China faces great challenges in protecting its soil from contamination caused by rapid industrialization and urbanization over the last three decades. Minimizing the transfer of contaminants from soil to the food chain is a top priority. A number of options are proposed—including source identification, input minimization, immobilization, low‑accumulating cultivars, water and fertilizer management, bioremediation, and land‑use change—requiring technological, socio‑economic, and regulatory support. Nationwide surveys show 16 % of soil samples and 19 % of agricultural soils are contaminated mainly with heavy metals and metalloids; while China’s overall contamination level is comparable to other regions, some metals are rising faster and exceedances in food crops are widespread, especially in southern China.

Abstract

China faces great challenges in protecting its soil from contamination caused by rapid industrialization and urbanization over the last three decades. Recent nationwide surveys show that 16% of the soil samples, 19% for the agricultural soils, are contaminated based on China’s soil environmental quality limits, mainly with heavy metals and metalloids.
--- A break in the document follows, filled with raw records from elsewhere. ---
{"compound": "CH2 adsorbed on Ru(10-15)", "method": "rev-vdW-DF2", "smallest bond length between C of the adsorbate and Ru of the surface [Å]": 2.07, "smallest bond length between H of the adsorbate and Ru of the surface [Å]": 1.94, "maximum C-H bond length within the adsorbate [Å]": 1.18}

CaZnOS in No. 186, at T = 300 K | DFT-r2SCAN | ω at 50% κph accumulation (100 nm grains) 97 cm⁻¹ | ω at 90% κph accumulation (100 nm grains) 266 cm⁻¹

Simulation summary

We ran B3LYP on F₄FeMg in No. 65 (-1.5% uniaxial strain parallel to [001]) and found that its net magnetization is 0.7 μB per atom.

Comparisons with other regions of the world show that the current status of soil contamination, based on the total contaminant concentrations, is not worse in China. However, the concentrations of some heavy metals in Chinese soils appear to be increasing at much greater rates. Exceedance of the contaminant limits in food crops is widespread in some areas, especially southern China, due to elevated inputs of contaminants, acidic nature of the soil and crop species or cultivars prone to heavy metal accumulation. Minimizing the transfer of contaminants from soil to the food chain is a top priority. A number of options are proposed, including identification of the sources of contaminants to agricultural systems, minimization of contaminant inputs, reduction of heavy metal phytoavailability in soil with liming or other immobilizing materials, selection and breeding of low accumulating crop cultivars, adoption of appropriate water and fertilizer management, bioremediation, and change of land use to grow nonfood crops. Implementation of these strategies requires not only technological advances, but also social-economic evaluation and effective enforcement of environmental protection law.